Moneybox

Massive Economic Depression Turns Out to Have Adverse Long-Term Consequences

Police officers drag to prosecutor a 20-year-old Dutch entertainer in Herakleion, Crete, on May 16, 2013.
Police officers drag to prosecutor a 20-year-old Dutch entertainer in Herakleion, Crete, on May 16, 2013.

Photo by Costas Metaxakis/AFP/Getty Images

It turns out that inflicting deep economic depressions on countries in an effort to inspire pro-growth structural reform can have some negative long-term consquences. Here’s the new drug hotness in Greece:

Now a new menace has arisen: a type of crystal methamphetamine called shisha, after the Turkish water pipe, but otherwise known as poor man’s cocaine, brewed from barbiturates and other ingredients including alcohol, chlorine and even battery acid.

A hit of shisha, concocted in makeshift laboratories around Athens, costs 3 to 4 euros. Doses come in the form of a 0.01-gram ball, leaving many users reaching for hits throughout the day. They include prostitutes, whom Mr. Tzortzinis photographed in a seedy central neighborhood of Athens called Omonia, next to a large police station.

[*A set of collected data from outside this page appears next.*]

Relaxed structures: Ag2ZnSnS4

In Ag2ZnSnS4, a fraction x of the Sn atoms was replaced by Ge. Every composition used one cell of 16 atoms with 2 of these sites, and the atoms and the lattice relaxed.

Ag2ZnSnS4 (Pc), relaxed in BEEF-vdW (VASP):
{"group": "Pc", "cell": {"a": 6.731, "b": 6.958, "c": 10.685, "beta": 129.01}, "sites": [["Ag", "2a", 0.0009, 0.1613, 0.4963], ["Ag", "2a", 0.2512, 0.3359, 0.2457], ["S", "2a", 0.1079, 0.3181, 0.7551], ["S", "2a", 0.3989, 0.1584, 0.5088], ["S", "2a", 0.6286, 0.352, 0.238], ["S", "2a", 0.8448, 0.1882, 0.9824], ["Sn", "2a", 0.4956, 0.1776, 0.9969], ["Zn", "2a", 0.7424, 0.3204, 0.7445]]}

Ag2ZnSnS4 (Pc), relaxed in r2SCAN+SOC (our DFT code):
{"group": "Pc", "cell": {"a": 6.612, "b": 6.833, "c": 10.491, "beta": 129.02}, "sites": [["Ag", "2a", 0.0013, 0.1623, 0.4964], ["Ag", "2a", 0.2506, 0.3357, 0.2453], ["S", "2a", 0.1067, 0.3189, 0.7538], ["S", "2a", 0.3972, 0.1612, 0.5083], ["S", "2a", 0.6288, 0.3511, 0.2396], ["S", "2a", 0.8471, 0.1872, 0.9828], ["Sn", "2a", 0.4957, 0.1764, 0.997], ["Zn", "2a", 0.7429, 0.3219, 0.7446]]}

Ag2ZnSnS4 (Pc), relaxed in HISS (our DFT code):
{"group": "Pc", "cell": {"a": 6.598, "b": 6.841, "c": 10.5, "beta": 128.91}, "sites": [["Ag", "2a", 0.2504, 0.3339, 0.2467], ["Ag", "2a", 0.9982, 0.1623, 0.4954], ["S", "2a", 0.1117, 0.3173, 0.7571], ["S", "2a", 0.4012, 0.1557, 0.5101], ["S", "2a", 0.6268, 0.3512, 0.2352], ["S", "2a", 0.8426, 0.1888, 0.9819], ["Sn", "2a", 0.496, 0.1774, 0.9969], ["Zn", "2a", 0.7434, 0.3212, 0.7445]]}

Ag2ZnSnS4 (Pc), relaxed in LDA (SIESTA):
{"group": "Pc", "cell": {"a": 6.508, "b": 6.7, "c": 10.265, "beta": 129.21}, "sites": [["Ag", "2a", 0.0136, 0.1584, 0.5039], ["Ag", "2a", 0.2459, 0.3431, 0.2368], ["S", "2a", 0.1, 0.3217, 0.7499], ["S", "2a", 0.3863, 0.1751, 0.5003], ["S", "2a", 0.637, 0.3467, 0.2516], ["S", "2a", 0.8537, 0.1838, 0.9834], ["Sn", "2a", 0.4963, 0.1716, 0.9994], ["Zn", "2a", 0.7375, 0.3261, 0.7427]]}

Ag4Zn2SnGeS8 (P1), relaxed in PBEsol (our DFT code):
16
Lattice="-0.0007 -6.4834 -0.0085 -6.701 -0.0007 -0.0205 -0.0237 6.4827 -7.9366" pbc="T T T"
S -1.14 3.977 -7.904
Ag -4.432 -0.038 -5.974
Zn -2.167 3.262 -5.964
S -4.382 3.957 -5.971
S -2.12 0.917 -5.852
S -1.26 -2.217 -4.1
Ge -1.197 0.028 -4.008
S -5.757 0.721 -3.962
Ag -5.721 3.191 -3.962
S -2.307 0.699 -2.165
Ag -2.196 -3.318 -2.079
Zn -4.555 -0.001 -2.107
S -4.508 -2.322 -2.024
S -5.426 -5.658 -0.144
Sn -5.512 -3.238 -0.035
Ag -1.1 -0.002 -0.041

Ag4Zn2SnGeS8 (P1), relaxed in r2SCAN (our DFT code):
16
Lattice="-0.0014 -6.5473 -0.0113 -6.7357 -0.0014 -0.0246 -0.0275 6.5433 -8.0674" pbc="T T T"
S -1.125 3.987 -8.012
Ag -4.47 -0.039 -6.069
Zn -2.176 3.297 -6.06
S -4.41 3.97 -6.11
S -2.108 0.938 -5.915
S -1.29 -2.205 -4.194
Ge -1.214 0.028 -4.081
S -5.815 0.703 -4.004
Ag -5.747 3.221 -4.023
S -2.328 0.687 -2.248
Ag -2.18 -3.351 -2.119
Zn -4.592 -0.007 -2.143
S -4.551 -2.339 -2.025
S -5.431 -5.687 -0.171
Ag -1.123 0.001 -0.051
Sn -5.531 -3.276 -0.042

Ag4Zn2SnGeS8 (P1), relaxed in BEEF-vdW (VASP):
16
Lattice="-0.0006 -6.6603 -0.0114 -6.8583 -0.0006 -0.0183 -0.0208 6.6565 -8.2191" pbc="T T T"
S -1.119 4.045 -8.158
Ag -4.552 -0.038 -6.168
Zn -2.194 3.36 -6.174
S -4.472 4.034 -6.239
S -2.137 0.954 -6.014
S -1.311 -2.236 -4.269
Ge -1.245 0.028 -4.156
S -5.938 0.714 -4.067
Ag -5.836 3.286 -4.109
S -2.377 0.689 -2.301
Ag -2.231 -3.41 -2.153
Zn -4.692 -0.007 -2.176
S -4.642 -2.377 -2.048
S -5.521 -5.771 -0.17
Ag -1.127 -0.004 -0.051
Sn -5.623 -3.331 -0.04

Ag4Zn2SnGeS8 (P1), relaxed in r2SCAN+SOC (our DFT code):
16
Lattice="-0.0015 -6.5459 -0.0111 -6.7355 -0.0016 -0.0239 -0.0266 6.5422 -8.0641" pbc="T T T"
S -1.124 3.987 -8.009
Ag -4.47 -0.039 -6.066
Zn -2.174 3.296 -6.058
S -4.408 3.97 -6.107
S -2.108 0.937 -5.913
S -1.288 -2.206 -4.191
Ge -1.214 0.027 -4.079
S -5.815 0.704 -4.002
Ag -5.745 3.22 -4.023
S -2.328 0.687 -2.246
Ag -2.181 -3.35 -2.117
Zn -4.591 -0.008 -2.141
S -4.551 -2.339 -2.025
S -5.432 -5.685 -0.17
Ag -1.123 0.001 -0.05
Sn -5.531 -3.275 -0.042

Ag4Zn2SnGeS8 (P1), relaxed in HISS (our DFT code):
16
Lattice="0.0004 -6.5312 -0.0099 -6.7459 0.0004 -0.0151 -0.0179 6.529 -8.0905" pbc="T T T"
S -1.08 3.958 -8.014
S -4.397 3.955 -6.167
Ag -4.495 -0.021 -6.064
Zn -2.16 3.284 -6.069
S -2.099 0.922 -5.904
S -1.291 -2.187 -4.198
Ge -1.219 0.024 -4.086
Ag -5.73 3.237 -4.068
S -5.853 0.697 -3.99
S -2.327 0.675 -2.278
Ag -2.194 -3.321 -2.102
Zn -4.596 -0.008 -2.143
S -4.578 -2.34 -2.003
S -5.426 -5.649 -0.173
Sn -5.533 -3.27 -0.04
Ag -1.113 0 -0.049

Ag4Zn2SnGeS8 (P1), relaxed in LDA (SIESTA):
16
Lattice="-0.0064 -6.4461 -0.0119 -6.6113 -0.0065 -0.0461 -0.0484 6.4412 -7.8655" pbc="T T T"
Sn -5.505 3.222 -7.896
Ag -4.349 -0.079 -5.995
Zn -2.191 3.257 -5.945
S -4.386 3.918 -5.862
S -2.108 0.939 -5.821
S -1.256 -2.214 -4.116
Ge -1.176 0.033 -3.981
S -5.635 0.706 -3.983
Ag -5.69 -3.31 -3.845
Ag -2.151 -3.319 -2.129
Zn -4.503 0.008 -2.113
S -2.282 0.697 -2.124
S -4.424 -2.294 -2.007
S -5.37 -5.645 -0.164
S -1.156 -2.478 -0.013
Ag -1.102 -0.008 -0.035

Ag2ZnGeS4 (Pc), relaxed in HSE06 (our DFT code):
{"group": "Pc", "cell": {"a": 6.498, "b": 6.697, "c": 10.324, "beta": 128.84}, "sites": [["Ag", "2a", 0.003, 0.1548, 0.0024], ["Ag", "2a", 0.7607, 0.3271, 0.2521], ["Ge", "2a", 0.5019, 0.1817, 0.5038], ["S", "2a", 0.1737, 0.344, 0.2755], ["S", "2a", 0.3864, 0.1355, 0.9923], ["S", "2a", 0.5949, 0.3156, 0.7321], ["S", "2a", 0.8573, 0.1955, 0.5167], ["Zn", "2a", 0.2567, 0.3159, 0.7573]]}

Ag2ZnGeS4 (Pc), relaxed in BEEF-vdW (VASP):
{"group": "Pc", "cell": {"a": 6.593, "b": 6.766, "c": 10.464, "beta": 128.85}, "sites": [["Ag", "2a", 0.0021, 0.1559, 0.0011], ["Ag", "2a", 0.7639, 0.3269, 0.2529], ["Ge", "2a", 0.5019, 0.1824, 0.5039], ["S", "2a", 0.1744, 0.3453, 0.2751], ["S", "2a", 0.3865, 0.1362, 0.9925], ["S", "2a", 0.5921, 0.3158, 0.7317], ["S", "2a", 0.8577, 0.196, 0.5174], ["Zn", "2a", 0.2562, 0.3139, 0.7576]]}

Ag2ZnGeS4 (Pc), relaxed in r2SCAN+SOC (our DFT code):
{"group": "Pc", "cell": {"a": 6.481, "b": 6.646, "c": 10.275, "beta": 128.91}, "sites": [["Ag", "2a", 0.0024, 0.1568, 0.0011], ["Ag", "2a", 0.7643, 0.3265, 0.2534], ["Ge", "2a", 0.5017, 0.1812, 0.5039], ["S", "2a", 0.1714, 0.3443, 0.2734], ["S", "2a", 0.3857, 0.1388, 0.9929], ["S", "2a", 0.5939, 0.3168, 0.7332], ["S", "2a", 0.8588, 0.1949, 0.5171], ["Zn", "2a", 0.2564, 0.316, 0.7572]]}

Ag2ZnGeS4 (Pc), relaxed in HISS (our DFT code):
{"group": "Pc", "cell": {"a": 6.468, "b": 6.656, "c": 10.291, "beta": 128.78}, "sites": [["Ag", "2a", 0.0036, 0.157, 0.0031], ["Ag", "2a", 0.7596, 0.326, 0.2518], ["Ge", "2a", 0.5023, 0.1821, 0.5038], ["S", "2a", 0.1764, 0.3448, 0.2774], ["S", "2a", 0.3862, 0.1343, 0.9908], ["S", "2a", 0.5928, 0.3145, 0.7306], ["S", "2a", 0.8572, 0.196, 0.5177], ["Zn", "2a", 0.2566, 0.3155, 0.7569]]}

Ag2ZnGeS4 (Pc), relaxed in LDA (SIESTA):
{"group": "Pc", "cell": {"a": 6.386, "b": 6.539, "c": 10.059, "beta": 129.14}, "sites": [["Ag", "2a", 0.7722, 0.33, 0.2572], ["Ag", "2a", 0.9986, 0.1534, 0.9963], ["Ge", "2a", 0.4997, 0.178, 0.503], ["S", "2a", 0.1591, 0.342, 0.2632], ["S", "2a", 0.386, 0.149, 0.9989], ["S", "2a", 0.5982, 0.3226, 0.7389], ["S", "2a", 0.864, 0.1918, 0.5158], ["Zn", "2a", 0.2568, 0.3185, 0.7589]]}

Shisha is most often smoked. But it is increasingly being taken intravenously; because of the caustic chemicals it contains, a rising number of users are winding up in the emergency room. Health experts say the injections are also adding to an alarming rise in H.I.V. cases around Greece, which surged more than 50 percent last year from 2011 as more people turn to narcotics.

With scant money left in the government’s coffers, and an austerity program in place until Greece repays hundreds of billions of euros in bailout money, programs for health care, treatment and social assistance have been curbed sharply.

Structural reforms, anyone? Or perhaps some malnourished children will improve the long-term outlook.